→ Your objective
Use the technical page on the Metadata Aggregator Lambda to answer these questions.
1. Which Java file is named in connection with obtaining the CMR token through launchpad?
2. To which location is the .cmr.json uploaded when the input granule includes .png files?
3. Which UMM-G version was the module adopting as of 2020/12/22?

→ Quoted passage
★ ★ ★ ★ ★
Metadata Aggregator Lambda

Table of Content

Metadata Aggregator Lambda function

Overview

MetadataAggregator is a lambda/ECS function which will aggregate information from different sources Ex. .xfdumanifest.xml, *.fp into UMM-G Json and upload UMM-G Json file up to CMR
This labmda has ability to obtain CMR token through launchpad (CMRLambdaRestClient.java). The high level view of the process is copy the certificate key to lambda local directory, find certificate passcode through cloud system secret key and finally use the certificate to request CMR AUTHORIZATION token
If MetadataAggregator sees the input granule including the .fp (footprint) file. It will read the fp file, use the CMR AUTHORIZATION token to obtain the latest UMMG json, append footprint information and upload the .cmr.json to internal bucket
If MetadataAggregator sees the input granule including the .png (image) files. It will use the CMR AUTHORIZATION token to obtain the latest UMMG json, append image download url and upload the .cmr.json to internal bucket

Build Manually

mvn dependency:copy-dependencies gradle -x test build

Technical Information

UMM-G Json to model

As of 2020/12/22, this module(MetadataUpdate) is adopting UMM-G version 1.6 (https://git.earthdata.nasa.gov/projects/EMFD/repos/unified-metadata-model/browse/granule/v1.6/umm-g-json-schema.json) However, version 1.6.1 is available.
★ ★ ★ ★ ★
→ Record set

When melt-quenched amorphous Ge0.09Si0.16Sb0.09Se0.66 is calculated with r2SCAN meta-GGA (remark: a learned potential made the glass), the static dielectric constant is 8.75.
We ran r²SCAN+rVV10 on amorphous Hf47La28Al25 oxynitride with 35% N (remark: a learned potential made the glass) and found that its density is 7.325 g/cm³, its Young's modulus is 122 GPa, its mean coordination of the cations is 5.61, its mean bond length is 2.203 Å and its formation energy is -2.87 eV/atom.
When melt-quenched amorphous Zr0.59Ta0.27Hf0.14O2.135 is calculated with r²SCAN with HSE06's shift (remark: a learned potential made the glass), the theoretical Tauc gap is 4.87 eV and the refractive index at 633 nm is 2.179.
We ran r²SCAN with HSE06's shift on amorphous Al57Ca43 oxide (remark: a learned potential made the glass) and found that its theoretical Tauc gap is 5.41 eV and its refractive index at 633 nm is 1.700.
We ran r2SCAN meta-GGA on melt-quenched amorphous Al0.55Ti0.29La0.16O1.645 (remark: a learned potential made the glass) and found that its static dielectric constant is 15.3.
When melt-quenched amorphous Ge0.47Te0.23S0.3 is calculated with r²SCAN with HSE06's shift (remark: a learned potential made the glass), the refractive index at 1550 nm is 3.798.
When amorphous Sn33In30Ga20Zn17 oxide is calculated with r²SCAN+rVV10 (remark: a learned potential made the glass), the density is 6.294 g/cm³, the Young's modulus is 113 GPa, the mean coordination of the cations is 5.27, the mean bond length is 2.051 Å and the formation energy is -1.78 eV/atom.
We ran r2SCAN meta-GGA on amorphous Al83Hf10Si7 oxynitride with 39% N (remark: a learned potential made the glass) and found that its static dielectric constant is 10.8.
We ran HSE06 hybrid DFT on melt-quenched amorphous Ge0.115As0.24Sb0.15Te0.371Se0.124 (remark: a learned potential made the glass) and found that its theoretical gap without tail states is 1.43 eV.
We ran r2SCAN meta-GGA on melt-quenched amorphous Ge0.44As0.08Te0.17Se0.31 (remark: a learned potential made the glass) and found that its static dielectric constant is 19.3.
We ran a learned potential on melt-quenched amorphous Ge0.18Si0.1As0.09Te0.517Se0.113 and found that its density is 4.771 g/cm³, its number density is 29.47 atoms/nm³ and its mean coordination is 2.698.
When amorphous Al38La38Si24 oxide is calculated with a learned potential, the density is 4.263 g/cm³, the number density is 70.28 atoms/nm³ and the mean coordination of the cations is 5.285.
We ran r2SCAN meta-GGA on melt-quenched amorphous As0.23Se0.77 (remark: a learned potential made the glass) and found that its static dielectric constant is 8.90.
We ran r2SCAN meta-GGA on amorphous Fe46Co34Zr20 (remark: a learned potential made the glass) and found that its density is 7.784 g/cm³, its mean coordination is 12.4, its mean bond length is 2.686 Å and its formation energy is -0.00442 eV/atom.
When melt-quenched amorphous La0.58Ti0.31Nb0.11O1.765 is calculated with r²SCAN+rVV10 (remark: a learned potential made the glass), the density is 5.608 g/cm³, the Young's modulus is 94.0 GPa, the mean coordination of the cations is 6.61, the mean bond length is 2.308 Å and the formation energy is -3.57 eV/atom.
We ran r²SCAN with HSE06's shift on melt-quenched amorphous Zn0.56Sn0.24Ga0.2O1.34 (remark: a learned potential made the glass) and found that its refractive index at 633 nm is 2.029.
When melt-quenched amorphous HfAlOxNy (Hf:Al = 51:49, O:N = 88:12) is calculated with r²SCAN with HSE06's shift (remark: a learned potential made the glass), the theoretical Tauc gap is 4.61 eV and the refractive index at 633 nm is 2.015.
We ran r²SCAN with HSE06's shift on amorphous Zn73Sn27 oxide (remark: a learned potential made the glass) and found that its refractive index at 633 nm is 2.088.
When amorphous Si51Al49 oxynitride with 23% N is calculated with r2SCAN meta-GGA (remark: a learned potential made the glass), the static dielectric constant is 7.32.
When melt-quenched amorphous AlHfSiYOxNy (Al:Hf:Si:Y = 44:24:21:11, O:N = 84:16) is calculated with r²SCAN+rVV10 (remark: a learned potential made the glass), the density is 5.085 g/cm³, the Young's modulus is 144 GPa, the mean coordination of the cations is 4.95, the mean bond length is 1.949 Å and the formation energy is -3.02 eV/atom.
We ran r²SCAN+rVV10 on melt-quenched amorphous Ge0.26Si0.19Se0.55 (remark: a learned potential made the glass) and found that its density is 4.075 g/cm³, its Young's modulus is 23.7 GPa, its mean coordination is 2.89, its mean bond length is 2.414 Å and its formation energy is -0.239 eV/atom.
When melt-quenched amorphous Ta0.5Te0.5O2.25 is calculated with r2SCAN meta-GGA (remark: a learned potential made the glass), the static dielectric constant is 21.0.
When melt-quenched amorphous Si0.6Ca0.4O1.6 is calculated with r²SCAN+rVV10 (remark: a learned potential made the glass), the density is 2.747 g/cm³, the Young's modulus is 68.1 GPa, the mean coordination of the cations is 4.87, the mean bond length is 2.017 Å and the formation energy is -3.16 eV/atom.
We ran r²SCAN with HSE06's shift on melt-quenched amorphous Sn0.29Zn0.29In0.28Ge0.14O1.57 (remark: a learned potential made the glass) and found that its refractive index at 633 nm is 2.048.
When melt-quenched amorphous In0.55Sn0.45O1.72 is calculated with r2SCAN meta-GGA (remark: a learned potential made the glass), the static dielectric constant is 15.1.
When melt-quenched amorphous Sn0.41In0.28Hf0.24Zn0.07O1.79 is calculated with r²SCAN+rVV10 (remark: a learned potential made the glass), the density is 7.281 g/cm³, the Young's modulus is 122 GPa, the mean coordination of the cations is 5.84, the mean bond length is 2.100 Å and the formation energy is -2.25 eV/atom.
We ran r2SCAN meta-GGA on melt-quenched amorphous Ge0.4As0.21Se0.39 (remark: a learned potential made the glass) and found that its static dielectric constant is 17.5.
We ran r2SCAN meta-GGA on melt-quenched amorphous Ga0.2Ge0.14Si0.12Se0.54 (remark: a learned potential made the glass) and found that its static dielectric constant is 11.8.
When melt-quenched amorphous Ge0.1Te0.05Se0.85 is calculated with r²SCAN with HSE06's shift (remark: a learned potential made the glass), the refractive index at 1550 nm is 2.667.
When melt-quenched amorphous In0.53Ga0.2Zn0.18Sn0.09O1.455 is calculated with r²SCAN with HSE06's shift (remark: a learned potential made the glass), the refractive index at 633 nm is 2.081.
When melt-quenched amorphous Si0.52B0.28Ba0.1Ge0.1O1.76 is calculated with r²SCAN with HSE06's shift (remark: a learned potential made the glass), the theoretical Tauc gap is 6.35 eV and the refractive index at 633 nm is 1.523.
We ran r²SCAN+rVV10 on amorphous Si38Zr36La26 oxide (remark: a learned potential made the glass) and found that its density is 4.640 g/cm³, its Young's modulus is 93.8 GPa, its mean coordination of the cations is 5.72, its mean bond length is 2.135 Å and its formation energy is -3.45 eV/atom.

DFT results

[LDA (VWN)] 1T-tin(IV) selenide [P-3m1, No. 164], (0001) plane strained biaxially by -1%: calculated minimum vertical band gap = 0.881 eV [measured: unstrained SnSe2 (CdI2 type, P-3m1): smallest direct gap = 1.97 eV (single crystal, 77 K, allowed direct transitions, optical absorption edge)]
[GFN1-xTB (tight binding)] anatase titania, -2.25% uniaxial deformation along [001]: calculated minimum vertical band gap = 1.744 eV [measured: unstrained TiO2 (anatase, I41/amd): smallest direct gap = 3.98 eV (experiment quoted from earlier work)]
[MS2] AgCuCl2 [R3m, No. 160]: calculated minimum vertical band gap = 0.401 eV
[GGA-PBEsol] InAlAsSb [Pmm2, No. 25]: calculated minimum vertical band gap = 0.178 eV
[HSE03] Sn5Ge3O8 [Cm, No. 8]: calculated minimum vertical band gap = 2.114 eV
[AM05] ScNbO4 [Cmmm], +2.4% shear strain between [100] and [001]: calculated minimum vertical band gap = 2.044 eV [measured: ScNbO4 (P2/c): optical gap = 4.8 eV (from a fit with excitons, not a Tauc plot, at room temperature, by diffuse reflectance, on a powder)]
[RPBE] MgZnO2 [R-3m, No. 166], (0001) plane strained biaxially by +2%: calculated minimum vertical band gap = 2.040 eV [measured: MgZnO2 (alloy, P63mc): band gap = 4.5 eV (film)]
[rSCAN] MgCd2ZnSe4 [P3m1, No. 156]: calculated minimum vertical band gap = 1.544 eV
[GW (G0W0@PBE)] orthorhombic caustic soda: calculated minimum vertical band gap = 5.624 eV
[GW (G0W0@LDA)] zinc blende gallium(III) nitride [F-43m, No. 216], 4.5 GPa: calculated minimum vertical band gap = 2.963 eV [measured: GaN (cubic, F-43m) at ambient pressure: band gap = 3.3 eV]
[AM05] TlSe-type thallium indium sulfide: calculated minimum vertical band gap = 0.846 eV [measured: TlInS2 (monoclinic layered, C2/c): smallest direct gap = 2.28 eV (300 K, optical measurements)]
[GGA-PBEsol] zirconium(IV) selenide, two-dimensional structure: calculated minimum vertical band gap = 1.058 eV
[PBE+D3(BJ)] TiPtS2Se2 [P2/m, No. 10] (remark: doubtful: the gap is so narrow that the bands may be crossed or inverted): calculated minimum vertical band gap = 0.258 eV
[HSE06@PBE] BaSrHf2O6 [P4/mmm, No. 123]: calculated minimum vertical band gap = 5.668 eV
[HSE] tetragonal perovskite lead titanium oxide, +3.6% uniaxial deformation along [001]: calculated minimum vertical band gap = 3.844 eV
[GFN1-xTB (tight binding)] β-Si3N4 [P63/m], -1.5% biaxial strain in the (10-10) plane: calculated minimum vertical band gap = 5.125 eV [measured: unstrained Si3N4 (γ, spinel, Fd-3m): band gap = 5.05 eV (direct)]
[HSE06@PBE] SbNbC2, two-dimensional structure, uniaxial strain of -1.2% in the sheet plane, transverse to the shortest primitive vector: calculated minimum vertical band gap = 2.243 eV
[PBEsol+SOC] Ga3P2As [Imm2, No. 44]: calculated minimum vertical band gap = 0.992 eV
[GGA-PBEsol] Pb2HfSnO6 [I4/m, No. 87], (100) plane strained biaxially by -0.8%: calculated minimum vertical band gap = 2.417 eV
[HSE] Ag3NaCl2Br2 [R-3m], at 1 GPa: calculated minimum vertical band gap = 2.643 eV
[TPSS] dimagnesium silicate [Fd-3m, No. 227]: calculated minimum vertical band gap = 5.127 eV [measured: Mg2SiO4 (forsterite, Pnma): optical gap = 7.5 eV (single crystal, onset of absorption, possibly excitonic, band gap may be higher, optical transmission)]
[GW (G0W0@LDA)] antifluorite disodium oxide, (110) plane strained biaxially by +2.4%: calculated minimum vertical band gap = 3.794 eV
[PBE+D3+SOC] CsCu3S2 [P-3m1], -4.5% uniaxial strain along [1-100]: calculated minimum vertical band gap = 1.764 eV
[PBEsol0] PbSb2Te4 [R-3m, No. 166], (0001) plane strained biaxially by +1.5%: calculated minimum vertical band gap = 0.930 eV
[r²SCAN] PbZrO2Se [P4/mmm, No. 123], 3 GPa: calculated minimum vertical band gap = 1.385 eV
[PBEsol+D3(BJ)] CsRbSnF6 [P3m1, No. 156], (10-10) plane strained biaxially by -1%: calculated minimum vertical band gap = 5.476 eV
[GGA-PBE] CdZn2S3 [I-4m2, No. 119], +2% (001) biaxial strain, out-of-plane dimension fixed: calculated minimum vertical band gap = 1.423 eV
[GGA-PBEsol] K6TaNbO16 [C2]: calculated minimum vertical band gap = 2.999 eV
[PBE0@PBE] tetragonal strontium zirconium oxide: calculated minimum vertical band gap = 6.288 eV
[GGA-PBE] lanthanum yttriate [P3m1, No. 156]: calculated minimum vertical band gap = 4.391 eV
[r²SCAN] ScInN2 [P3m1], on the lattice of ScGaN2: calculated minimum vertical band gap = 2.358 eV
[WC] cadmium titanium oxide [R-3, No. 148], with the lattice vectors of MgTiO3: calculated minimum vertical band gap = 3.406 eV [measured: CdTiO3 (R-3): band gap = 4.03 eV (film, 174.85 nm, UV-Vis transmission)]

* Hf$_{0.5}$Zr$_{0.5}$O$_2$ in the antipolar Pbca structure, dual-substituted on the cation sublattice with 12.5% In and 12.5% Nb, stress-free, one quasi-random Hf12Zr12In4Nb4O64 cell: r²SCAN+rVV10 CN_eff(In) 6.8, mean bond length around In 2.202 angstrom, CN_eff(Hf) 6.8, mean bond length around Hf 2.134 angstrom, CN_eff(Zr) 6.8, mean bond length around Zr 2.145 angstrom
* indium-doped HfO$_2$ in the polar Pca2_1 phase, In on 12.5% of cation sites with compensating V_O on 3.12% of O sites, stress-free, one quasi-random Hf28In4O62 cell: r²SCAN+rVV10 CN_eff(In) 6.0, mean bond length around In 2.169 angstrom, CN_eff(Hf) 6.6, mean bond length around Hf 2.126 angstrom, CN_eff(O) 3.4, mean bond length around O 2.130 angstrom
* (In, Li) co-doped anatase TiO$_2$ (2 In_Ti + 2 Li_i in 8 f.u.), lowest arrangement found, stress-free, space group P1: r²SCAN+rVV10 (remark: not checked against measurements) CN_eff(In) 5.9, maximum In displacement from the ideal position 0.08 angstrom, maximum O displacement from the ideal position 0.30 angstrom, mean bond distance around Li 1.963 angstrom, min. Li bond length 1.918 angstrom, CN_eff(Li) 4.5
* polar orthorhombic (Pca21) ZrO2 with In on 6.25% of the cation sites and compensating vacancies on 1.56% of the O sites, (001) film at +2% biaxial strain, one quasi-random Zr30In2O63 cell: r²SCAN+rVV10 CN_eff(In) 6.1, mean bond length around In 2.203 angstrom, CN_eff(Zr) 6.5, mean bond length around Zr 2.154 angstrom, CN_eff(O) 3.3, mean bond length around O 2.156 angstrom
* ZrO$_2$ in the tetragonal P42/nmc phase with 6.25% indium and 6.25% tantalum substitution on the cation sublattice, stress-free, one quasi-random Zr28In2Ta2O64 cell: r²SCAN+rVV10 CN_eff(In) 5.8, mean bond length around In 2.173 angstrom, CN_eff(Zr) 6.5, mean bond length around Zr 2.148 angstrom, CN_eff(Ta) 5.6, mean bond length around Ta 2.002 angstrom
* HfO$_2$ (polar orthorhombic, No. 29) doped with In and Nb on 6.25% and 6.25% of the cation sites respectively, stress-free, one quasi-random Hf28In2Nb2O64 cell: r²SCAN+rVV10 CN_eff(In) 6.6, mean bond length around In 2.192 angstrom, CN_eff(Hf) 6.8, mean bond length around Hf 2.130 angstrom, CN_eff(Nb) 6.5, mean bond length around Nb 2.044 angstrom
* anatase TiO$_2$ supercell of 8 formula units with 2 In and 2 Ta substituting for Ti, lowest arrangement found, stress-free, space group P-1: r²SCAN+rVV10 (remark: not checked against measurements) CN_eff(In) 5.9, maximum In displacement from the ideal position 0.09 angstrom, mean bond distance around Ta 1.968 angstrom, min. Ta bond length 1.907 angstrom, CN_eff(Ta) 5.7, maximum Ta displacement from the ideal position 0.13 angstrom
* ZrO$_2$ in the tetragonal P42/nmc phase with 3.12% indium and 3.12% niobium substitution on the cation sublattice, stress-free, one quasi-random Zr30InNbO64 cell: r²SCAN+rVV10 CN_eff(In) 6.1, mean bond length around In 2.182 angstrom, CN_eff(Zr) 6.6, mean bond length around Zr 2.153 angstrom, CN_eff(Nb) 4.3, mean bond length around Nb 1.925 angstrom
* nonpolar orthorhombic Pbcn polymorph of ZrO$_2$ at cation fractions of 12.5% In and 12.5% Ta, stress-free, one quasi-random Zr24In4Ta4O64 cell: r²SCAN+rVV10 CN_eff(In) 5.8, mean bond length around In 2.152 angstrom, CN_eff(Zr) 5.7, mean bond length around Zr 2.093 angstrom, CN_eff(Ta) 5.6, mean bond length around Ta 1.980 angstrom
* indium-doped HfO$_2$ in the polar Pca2_1 phase, In on 6.25% of cation sites with compensating V_O on 1.56% of O sites, (001) film at 0% biaxial strain, one quasi-random Hf30In2O63 cell: r²SCAN+rVV10 CN_eff(In) 6.1, mean bond length around In 2.179 angstrom, CN_eff(Hf) 6.7, mean bond length around Hf 2.129 angstrom, CN_eff(O) 3.4, mean bond length around O 2.131 angstrom
* anatase TiO2 with 2 In for Ti and 2 Cl for O in 8 formula units, lowest arrangement found, stress-free, space group Cm: r²SCAN+rVV10 (remark: not checked against measurements; the anatase cell is probably only metastable) CN_eff(In) 4.7, maximum In displacement from the ideal position 0.62 angstrom, maximum O displacement from the ideal position 0.42 angstrom, maximum Cl displacement from the ideal position 0.59 angstrom
* polar orthorhombic (Pca21) ZrO2 with In on 12.5% of the cation sites and compensating vacancies on 3.12% of the O sites, stress-free, one quasi-random Zr28In4O62 cell: r²SCAN+rVV10 CN_eff(In) 5.9, mean bond length around In 2.170 angstrom, CN_eff(Zr) 6.6, mean bond length around Zr 2.141 angstrom, CN_eff(O) 3.4, mean bond length around O 2.143 angstrom
* polar orthorhombic (Pca21) Hf0.5Zr0.5O2 with In on 6.25% of the cation sites and Ta on 6.25% of the cation sites, stress-free, one quasi-random Hf14Zr14In2Ta2O64 cell: r²SCAN+rVV10 CN_eff(In) 6.5, mean bond length around In 2.192 angstrom, CN_eff(Hf) 6.7, mean bond length around Hf 2.131 angstrom, CN_eff(Zr) 6.7, mean bond length around Zr 2.145 angstrom
* antipolar orthorhombic Pbca ZrO$_2$ with an indium cation fraction of 6.25% and a compensating oxygen-vacancy concentration of 1.56% of O sites, stress-free, one quasi-random Zr30In2O63 cell: r²SCAN+rVV10 CN_eff(In) 6.3, mean bond length around In 2.185 angstrom, CN_eff(Zr) 6.8, mean bond length around Zr 2.147 angstrom, CN_eff(O) 3.4, mean bond length around O 2.147 angstrom
* rutile TiO2 with 2 In for Ti and 1 O vacancy in 8 formula units, lowest arrangement found, stress-free, space group Imm2: r²SCAN+rVV10 (remark: not checked against measurements) CN_eff(In) 6, maximum In displacement from the ideal position 0.09 angstrom, maximum O displacement from the ideal position 0.19 angstrom
* nonpolar orthorhombic Pbcn polymorph of HfO$_2$ at cation fractions of 6.25% In and 6.25% Ta, stress-free, one quasi-random Hf28In2Ta2O64 cell: r²SCAN+rVV10 CN_eff(In) 5.9, mean bond length around In 2.149 angstrom, CN_eff(Hf) 5.8, mean bond length around Hf 2.079 angstrom, CN_eff(Ta) 5.7, mean bond length around Ta 1.987 angstrom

With CCSD(T)//ωB97X-D3(BJ), we obtain for the reaction Nb(OH)(g) + e⁻ → Nb(g) + OH⁺(g) + 2e⁻ (remark: not checked against measurements) a thermochemical threshold at 0 K of 17.71 eV. With r²SCAN with spin–orbit coupling, we obtain for orthorhombic CaNiGe₂ in No. 63 (r2SCAN structure, axes c < a < b) a G/A (ballistic) across (111) of 0.595 ×10¹⁵ S/m². Calculations on antipolar orthorhombic (Pbca) Hf0.5Zr0.5O2 with Ti on 37.5% of the cation sites (stress-free, one quasi-random Ti12Hf10Zr10O64 cell) with r2SCAN meta-GGA (remark: not checked against measurements) yield a total energy relative to monoclinic of 85.9 meV per formula unit. Calculations on the reaction 4 Ru(acac)3(g) + 26 Al(CH3)2Cl(g) + 12 H2(g) → Ru4Al13(s) + 13 Al(CH3)Cl2(g) + 6 CH3CCC(CH3)O(g) + 6 CH3CHO(g) + 6 CH3CCH(g) + 39 CH3(g) + 12 H2O(g) (acac: acetylacetonate) with ωB97M(2) with measured sublimation enthalpies and rev-vdW-DF2's formation energy of the solid (remark: the same calculation in ωB97M-V missed its lab check) yield a reaction enthalpy at 298 K of 80.67 eV. Calculations on interstitial C next to interstitial F in diamond cubic Si in Fd-3m (charge 0, Cs symmetry, local vibrational mode: the highest of 3) with r2SCAN meta-GGA yield a KE(defect C)/KE(mode) of 0.80, a fraction of the mode's kinetic energy on a Si atom 1.65 Å from the defect's F atom of 0.14, a fraction of the mode's kinetic energy on a Si atom 1.85 Å from the defect's C atom of 0.06 and an angle of the mode eigenvector to a ⟨111⟩ axis at the defect's carbon atom of 17 degrees. Calculations on wurtzite Al0.75Sc0.25N with Ca on 8.33% of the cation sites and Ti on 8.33% of the cation sites (stress-free, one quasi-random Al28Sc12Ti4Ca4N48 cell, single domain) with r2SCAN meta-GGA (remark: not checked against measurements) yield a piezoelectric tensor component e33 of 2.29 C m⁻², a piezoelectric tensor component e31 of -0.62 C m⁻², a piezoelectric tensor component e15 of -0.24 C m⁻² and an effective piezoelectric stress coefficient e31,f of a clamped film of -2.01 C m⁻². Calculations on P on Ga's site in wurtzite GaN in P63mc (charge +2, no free-carrier scattering, 1e20 defects/cm³, averaged over directions) with r²SCAN + T-matrix and Boltzmann transport (remark: this method missed its lab check on dopants that give free carriers; the defect's scattering is probably a little low) yield a lattice thermal conductivity at 300 K with defect scattering from force-constant changes only of 161 W/m-K. With DFT (PBEsol), we obtain for C54 TiSi2 in Fddd (with a the shortest axis and c the longest) an a-axis length of 4.7604 Å, a length of lattice vector b of 8.1788 Å and a c-axis length of 8.5009 Å. As measured, TiSi2 (Fddd) has a = 4.8, b = 8.27, c = 8.55 Å (quoted from Rosenkranz and Frommeyer, on the paper's own axes). With vdW-DF2, we obtain for (benzene)(1,3-cyclohexadiene)ruthenium adsorbed on bare RuAl(110) (coverage 1.00 per nm², intact) (remark: the same calculation in r2SCAN+rVV10 missed its lab check; partly dissociated, with a bond stretched by over 18%; at best metastable, as a reacted form is lower in r2SCAN+rVV10) an adsorption energy E_ads (negative = exothermic) of -0.68 eV. With RPBE on r²SCAN+rVV10 geometries, we obtain for a single Pd adatom on free-standing pristine monolayer h-BN under 2% biaxial tensile strain (remark: the same calculation in r2SCAN+rVV10 missed its lab check) a maximum binding energy over all sites, relative to the free atom (positive = bound) of 0.57 eV and a saddle-point energy for permeation relative to the free atom of 6.30 eV. Calculations on trigonal tricopper phosphide in No. 164 (r2SCAN structure) with DFT (PBEsol) (remark: the lattice has imaginary phonons at 295 K in one or more functionals) yield a ρ₀λ product along a (constant mean free path approximation) of 12.2 ×10⁻¹⁶ Ω m², a ρλ along the c axis at constant λ of 15.8 ×10⁻¹⁶ Ω m² and a ρλ product (constant mean free path, from the direction-averaged conductivity) of 13.2 ×10⁻¹⁶ Ω m². Calculations on rutile TiO₂ with 2 Ti replaced by Al and 1 oxygen vacancy in a supercell of 16 formula units (lowest arrangement found, (110) film clamped to the lattice of IrO2, space group Cm, the ideal rutile cell's axes a ≤ b, single domain at 0 K and fixed strain) with DFT-LDA (remark: the same calculation in r2SCAN+rVV10 missed its lab check; the rutile cell can't hold a distortion that may lower it; for one orientation of the dopants; the cell is polar, so this may be a frozen ferroelectric's response; r2SCAN+rVV10 missed a lab check of how strain shifts anatase's soft mode; undoped rutile TiO2 comes out much too soft) yield an out-of-plane induced polarization at 1 MV/cm (softer sense) of 4.16 μC/cm2 and a stored energy density U (E = 1 MV/cm, out of plane, softer polarity) of 2.07 J/cm³. With PBEsol on r²SCAN geometries, we obtain for Cu_Ti substitutional defect in amorphous TiB₂ (mean over sites) (remark: not checked against measurements; a learned potential made the glass; sites were chosen for an easy hop of the host's atom) a migration energy for exchange with a neighbouring Ti vacancy of 0.56 eV. With r²SCAN+rVV10, we obtain for the reaction NMe3 → C3H8N* + H* (by C-H scission; NMe3 = trimethylamine) on Cu(111) (clean surface) (0.88 nm² cell) a C–H separation at the saddle point for the bond that breaks of 2.03 Å, a lower limit of the transition-state imaginary frequency of 76 1/cm and a zero-point correction to the TS energy referenced to the separated reactants of -0.15 eV. Calculations on the band of the Ge-H stretch of GeH bonded to two Ge and Si (one mode per cell) on Si0.5Ge0.5(100)-(2×1), with one H on each dimer atom (1.2 nm² cell) with rev-vdW-DF2 (remark: not checked against measurements; one random arrangement of the alloy) yield an infrared band strength per cell for out-of-plane polarisation of 13 km/mol. Calculations on Cr on the Si site (Cr_Si) in tetragonal moly disilicide in No. 139 with DFT (PBEsol) (remark: not checked against measurements) yield a relative formation energy of Cr (most stable site = 0) under extreme Mo-rich conditions, at which a native defect forms at no energy cost of 0.00 eV, a relative formation energy of Cr (most stable site = 0) under extreme Si-rich conditions, at which a native defect forms at no energy cost of 6.97 eV and a formation energy relative to the most stable Cr site, at the midpoint of the chemical potential range of 2.65 eV.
★ ★ ★ ★ ★
→ Exercise output
1. The file named is CMRLambdaRestClient.java.
2. The .cmr.json is uploaded to the internal bucket.
3. The module was adopting UMM-G version 1.6.